The role of a publicist has become so much bigger and also so much harder since when I started. The media landscape continues to evolve and grow – there’s more media than ever before. Under the ‘new media’ umbrella you have to think about online influencers, vloggers, Instagrammers, Snapchat artists and the like. Embracing ‘new media’ definitely requires a very different and more labour-intensive approach. They’re not driven by the same obligations, access or incentives as more ‘traditional’ editors.

It’s so difficult to pin down the secrets of a strong social media presence of a powerful social campaign but authenticity, as cliché as it sounds, is definitely one of them. Be it an individual or a brand, you have to be true yourself or true to the brand – that’s what people connect with most. Consistency of voice and experience is also key – be who you are regardless of where you are. Good social requires strong instincts, a human touch, leaps of faith and a willingness to fail to be first. Today, everyone wants to call themselves digital experts but if ‘everyone’ is a digital, no is a digital expert. I know a lot about digital and social media – I’d be downplaying my professional experience to say otherwise – but it’s impossible to know it all in a space that moves so quickly.

Amy O’Dell wrote a really interesting piece on Business of Fashion advocating women to use social media for self-promotion. She’s very smart – I just finished reading her book, ‘Tales from The Back Row’ – and I could not agree more with the BOF article. Women need to be more comfortable taking responsibility for and about their accomplishments. Even I catch myself crediting “luck” in conversations, meanwhile anyone who knows me knows that luck actually had little to do with it.

I launched by blog Eye4Style nine and a half years ago because I needed an editorial outlet and an online portfolio for the freelance writing I was doing at the time. Like so many ‘veteran’ bloggers, I had absolutely no idea that my blog would present me which incredible opportunities personally and professionally. I just went along for the ride. I joke on my Instagram and Twitter bios that I’m a ‘Recovering Blogger,’ but in all honestly I’m in semi-retirement. I can’t quite let it go.

I’ve always felt a connection to Christian Louboutin – to both the collections and the creative universe created by Christian. My very first pair of designer shoes – purchased when I had absolutely no business buying designer shoes – was in fact a pair of electric blue satin Christian Louboutin pumps. I’ve never been practical. At Christian Louboutin, I help shape the brand’s digital presence around the world. It’s a very collaborative assignment and I’m lucky to work across many different teams within the company. The great thing about being a global brand is that our collections and photos transcend language, though we are conscious of creating more localised assets for our social channels.
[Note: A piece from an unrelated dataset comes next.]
Output of a DFT surrogate for possibly hypothetical materials (not calculations).

With ML-r2SCAN+rVV10, we obtain for (Al<sub>2</sub>O<sub>3</sub>)<sub>0.235</sub>(TiO<sub>2</sub>)<sub>0.395</sub>(HfO<sub>2</sub>)<sub>0.37</sub> glass (remark: a learned potential made the glass) a Young's modulus of 143 GPa. With ML-DFT (r2SCAN), we obtain for MgInF5 (space group P-3m1) a mean electron mass of 0.57 m_e. Calculations on Ta<sub>3</sub>Be<sub>15</sub>Nb<sub>4</sub>Ir<sub>15</sub>Pt<sub>3</sub> (space group #157) with ML-DFT (r2SCAN) yield a bulk modulus of 256 GPa. With ML-r2SCAN+U, we obtain for Mg<sub>2</sub>W<sub>3</sub>O<sub>8</sub>(100) (space group #12) an ionization energy of 4.04 eV. With an ML model of the study of adsorption in HSE06+D4 (starting from r2SCAN's structures), we obtain for Ni<sub>6</sub>B<sub>5</sub>(110) (space group #15) an adsorption energy of H by HSE06+D4 of -0.60 eV. Calculations on monoclinic SrAl<sub>4</sub>O<sub>7</sub>(100) covered by hexagonal CdS(11-20) with ML-r2SCAN+rVV10 with HSE06 band edges yield a valence offset (film less substrate) of 1.08 eV. With ML-DFT (r2SCAN), we obtain for non-crystalline Zr<sub>58</sub>Al<sub>42</sub> (remark: a learned potential made the glass; the modulus is about 15% above a fully relaxed glass's) a Young's modulus of 106 GPa. Calculations on monolayer h-BN on VN(100) with ML-r2SCAN+rVV10 yield a unrelaxed work of separation of 0.41 J/m².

The key thing for brands now is to be early adopters. So many brands wait so long for the ‘right’ moment to test a platform, which can make sense strategically but wait too long and you’ve missed out on the advantages early adopters see – the time to test, learn, cross-promote, the list goes on. My favourite platform at the moment is Snapchat and I’m also wildly interested in WeChat, which is the biggest platform in China. I love Snapchat because it forces authenticity – it’s almost the anti-Instagram in that way. It also allows for so much creativity in terms of storytelling. Social and digital is constantly evolving. I’m naturally a curious person so that definitely helps. I think you need to look for and find inspiration everywhere, particularly outside your own sector – so much innovation happens in entertainment and consumer products, for example. While the exact idea might not work for what I’m doing, I still get so many ideas from it.

Networking is so important in what I do and follow through is key. If you’ve met someone at a networking event or party, follow up the next day via email or even a quick, funny, appropriate tweet. If you have plans to meet, confirm in advance. Be proactive about professional relationships and don’t be afraid to ask someone you admire to spend a little time with you. I have a hectic schedule, but I’m always so flattered when someone reaches out and wants to connect without an immediate favour attached.